Anxiety is part of my journey as a grieving mum. It is new an unfamiliar, just like learning to live with the death of my child.
Today I went to a kids indoor climbing place with a playground on the side.
Luke took us there with our 3 1/2 year old Mackenzie, to get out of the house. We discovered that 10am-12pm is a Mum’s and bubs climbing session.
I was a mad tree climber as a kid, I did some rock climbing and I loved high wire courses. It was kind of exciting. It had been ages since I did anything like it.
Climbing up quickly, I reached the top of the first wall. I held on there for a moment, realising I was terrified to let go.
I had never experience this before.
My logical mind was talking me,
‘Those ropes are perfectly safe…You’ve done this before… It’ll take up tension once you let go.’
My brain was not having it;
‘When?…What if I hit every bump on the wall on the way down?..What if I don’t fall fast enough for it to know I am falling?..They have waiver notices for a reason.’
Many questions ran through my mind as I hung on. I looked around expecting Luke to start teasing. He hadn’t noticed me, un-moving, hanging onto the wall.
My arms and legs would start to get tired soon. I started to sweat, more than just because up there it was SO hot.
The most difficult part of this?
This isn’t me. I was so mad.
I am NOT afraid of heights, of adventure.
Before caring for Matthew, the ‘what if’ thoughts would never have even entered my head. The risks of injury, however minor, wouldn’t never have even made me pause.
I’ve done boating, snowboarding, climbing, shooting.
The fear that nearly had me stuck at the top of a climbing:
It isn’t me.
It isn’t me.
That sucks. That makes my want to cry, it makes me angry. It makes me feed controlled by my emotions. Something my logical mind cannot fathom.
I didn’t know what else to do. So I climbed wall after wall until my time ran out. Did the feeling go away? Nope. Did it get easier? Nope.
It took Luke long into to the session to realise it was happening.
I haven’t figured out the process yet, how to put anxiety behind me. I have only known I have anxiety since I started grief counselling. The psychologist warned me, ‘This could make things worse before they get better.’
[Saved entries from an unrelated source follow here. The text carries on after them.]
Output of a DFT surrogate for known or invented materials (not simulated directly)

ML-r2SCAN+rVV10 predicts that Cl₄I₂K₂Zr [C2/m, #12] has a hole effective mass mh* of 1.61 m_0. ML-r2SCAN+U gives B₂O₅V₂ [P2₁/c, #14] a hole effective mass mh* of 12.6 m_0. ML-r2SCAN+U predicts that CeF₈Na₂Ni [P1̄, #2] has a hole effective mass mh* of 8.1 m_0. ML-r2SCAN+rVV10 predicts that Bi₂Ge₄O₁₁S [P1̄, #2] has a hole effective mass mh* of 4.7 m_0. ML-DFT (r2SCAN) gives F₆NpPb [Fm3̄m, #225] a hole effective mass mh* of 17.3 m_0. ML-r2SCAN+rVV10, without spin-orbit coupling, averaged at 300 K, over all directions predicts that AsIn₄Rh₃S₁₀Zn [P2₁/c, #14] has a ⟨mh*⟩ of 1.35 m_0. ML-r2SCAN+rVV10 gives AsNa₂RbSe₄ [I4̄2m, #121] a hole effective mass mh* of 1.79 m_0. ML-r2SCAN+rVV10, averaged at 300 K gives sodium aluminum molybdate (NaAlMo₂O₈) [P1̄, #2] a ⟨mh*⟩ of 8.0 m_0. ML-r2SCAN+rVV10 gives H₆HoI₁₃Os₂ [C2, #5] a hole effective mass mh* of 2.67 m_0. ML-r2SCAN+rVV10 gives C₁₀H₁₂AlN₃O₂ [Pc, #7] a hole effective mass mh* of 5.8 m_0. ML-r2SCAN+rVV10 predicts that K₂OSe₂Ti [C2/m, #12] has a hole effective mass mh* of 2.12 m_0. ML-r2SCAN+rVV10 predicts that Sr6Bi3P [P21/c] has a hole effective mass mh* of 1.72 m_0. ML-r2SCAN+rVV10 gives K₂Te₄TlV [I4̄2m, #121] a hole effective mass mh* of 0.88 m_0. ML-r2SCAN+rVV10 gives C₇H₇NO₆Zn [C2/c, #15] a hole effective mass mh* of 5.7 m_0. ML-r2SCAN+rVV10 predicts that HgK₄Sb₂ [R3m, #160] has a hole effective mass mh* of 2.40 m_0. ML-r2SCAN+rVV10 predicts that Ca₂MgSb₂ [Pnma, #62] has a hole effective mass mh* of 0.40 m_0.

# Machine-learning estimates

According to ML-HSE06, GdPdSbO6 [P312] has a low-frequency dielectric constant of 12.8.

According to ML-r²SCAN, Mg2VN3 [Cmc21] has a low-frequency dielectric constant of 11.6.

At the ML-r²SCAN level, CsBF4 (cesium fluoroborate) [Pnma] shows a low-frequency dielectric constant of 5.00.

According to ML-r²SCANh, La(CN2)Br [P21/m] has a low-frequency dielectric constant of 13.2.

At the ML-r²SCAN+U and HSE06 level, LiPoO(PO4) [P3] shows a low-frequency dielectric constant of 14.6.

At the ML-r²SCAN+U+rVV10 and HSE06 level, VMo2Se2Te4 [P3m1] shows a low-frequency dielectric constant of 14.5.

According to ML-r²SCAN and r²SCAN+rVV10, CdSbO2F [Cc] has a low-frequency dielectric constant of 12.1.

According to ML-r²SCAN, BaAl2O3(TeO3) [P1] has a low-frequency dielectric constant of 10.4.

According to ML-r²SCAN and r²SCAN+rVV10, KRb3Hg3PbBr12 [P3121] has a low-frequency dielectric constant of 10.6.

At the ML-r²SCAN and r²SCAN+rVV10 level, ScF3 [R-3] shows a low-frequency dielectric constant of 6.47.

According to ML-PBEsol+U, Pu3Cr3FeHg3O19 [C2/c] has a low-frequency dielectric constant of 14.9.

According to ML-r²SCANh, CsRbAgIn3Te6 [C2/c] has a low-frequency dielectric constant of 11.1.

According to ML-HSEsol, Zn3BeSe4 [R3m] has a low-frequency dielectric constant of 8.6.

According to ML-r²SCAN+U, with HSE06's ε∞, NaCaMgFeSi4O12 [C2] has a low-frequency dielectric constant of 8.5.

According to ML-r²SCAN+U and HSE06, CoSnF7 [P21/c] has a low-frequency dielectric constant of 7.3.

At the ML-r²SCAN and HSE06 level, Sr2Fe2OTe2F2 [I4/mmm] shows a low-frequency dielectric constant of 15.6.

At the ML-r²SCAN and r²SCAN+rVV10 level, Tl2HfS3 [P21/m] shows a low-frequency dielectric constant of 25.8.

At the ML-r²SCAN and r²SCAN+rVV10 level, CsRb3Cu2P2 [Pm] shows a low-frequency dielectric constant of 10.9.

According to ML-r²SCAN, with HSE06's ε∞, Sc2WO5 [Pnma] has a low-frequency dielectric constant of 25.1.

At the ML-r²SCAN level, Ba2SrBeO4 [C2/c] shows a low-frequency dielectric constant of 21.1.

At the ML-r²SCAN and r²SCAN+rVV10 level, Ca17Sn4Se18S3 [P-1] shows a low-frequency dielectric constant of 24.4.

According to ML-r²SCAN and r²SCAN+rVV10, ordered Sr0.5Ca2.5Sb2 [P-3m1] has a low-frequency dielectric constant of 15.6.

At the ML-r²SCAN level, BaAlH5 [Pbcm] shows a low-frequency dielectric constant of 12.9.

According to ML-r²SCAN, LaScN2F4 [Pc] has a low-frequency dielectric constant of 10.1.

Estimates from a network trained on simulations for known or invented materials

Zr3RhAg3Si2 (#189); ML-DFT-r2SCAN; formation enthalpy -0.52 eV atom⁻¹
LiAlO2 (#26); ML-DFT-HSE06; formation enthalpy -2.81 eV atom⁻¹
Lu2CuNdO6 (#87); ML-r²SCAN+U+rVV10; formation enthalpy -3.04 eV atom⁻¹
C7H5O2Cl (#4); ML-DFT-r2SCAN; formation enthalpy -0.26 eV atom⁻¹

Estimates, from a fitted model

For each compound: ML-estimated enthalpy of formation [eV/atom]; ML-estimated thermal conductivity [W m⁻¹ K⁻¹]; ML-estimated Debye temperature [K]; ML-estimated bulk modulus [GPa]
Si3Te4: -0.14, 2.03, 160, 17.6
Na2SnBr3I3: -1.03, 0.52, 120, 12.1
I2O7: -0.14, 5.6, 270, 28.2
BrH4ClO4: -0.32, 1.00, 210, 12.0
TbCe: -0.06, 8.8, 140, 29.1
EuMg3H12Br6O7: -1.54, 1.67, 240, 23.4
HBr3: -0.14, 0.90, 120, 7.5
NdCo2Pd2RhO7: -1.55, 3.53, 360, 172
CsReS4: -0.72, 1.48, 140, 13.3
BaMgH4: -0.48, 3.55, 370, 37.3
Ag2GaMnMo3: 0.01, 11.1, 300, 162
Li4P2S7: -0.96, 2.22, 310, 25.1
Fe3PdBr9Cl2: -0.70, 1.27, 140, 14.4
MoI6: -0.17, 0.90, 110, 11.2
Y0.06BaCe0.94O2.975: -3.53, 2.90, 370, 108
YTeOF7: -2.86, 1.38, 270, 28.8
rhombohedral LiBrO3 (R3m, #160): -0.73, 1.45, 320, 29.4
Ca10Ge6C: -0.61, 1.45, 320, 49.3
CsBrCl2: -1.27, 0.481, 110, 9.0
TbSeBr: -2.14, 1.76, 180, 27.6
Ca5Co2: -0.01, 1.73, 230, 26.7
Rb2ZnH4: -0.31, 1.41, 220, 13.8
HfAl0.55Zn2.45: -0.35, 29.4, 320, 108
Zn0.98Cu0.02WO4: -2.11, 3.04, 370, 161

I wasn’t impressed with this warning. I am learning new things all the time though, some of the most painful realisations.
While I was Matthew’s carer, I was his advocate. His voice. I didn’t trust anyone else (mostly) to have the complete picture of his condition. Matthew’s condition was so rare it doesn’t even come with a description. No matter how specialised the specialist they had no idea what was going to happen.
So I became the expert and at times, the worse the situation, the more focused and professional I was. Telling doctors and nurses how to care for and treat my child.
Was is worth it?
Absolutely. I probably saved Matthew’s life hundreds of times. With many small decisions.
Today I am counting the cost.
The costs of constantly planning and trying to control the outcomes. The cost of not processing the feelings and emotions of the horrifying things that happened to Matthew and I. Taking the unfamiliar path of anxiety as a grieving mum.
Would I change anything if I had to do it all again? Maybe not.
Perhaps I would seek professional help sooner.
- I would find someone who would stop me in my tracks.
- To point out when I was minimising my emotions, or laughing off a traumatic situation.
- Who would challenge me to acknowledging my feelings processing them so I could let them go.
Feelings that are held onto, not processed and let go. Those are the feelings that turn into anxiety.
Along this journey with anxiety, as a grieving mum I have learnt;
I did a great job taking care of my physical needs, nutrition, exercise, relationships, & personal development needs, I didn’t take the time to process my feelings.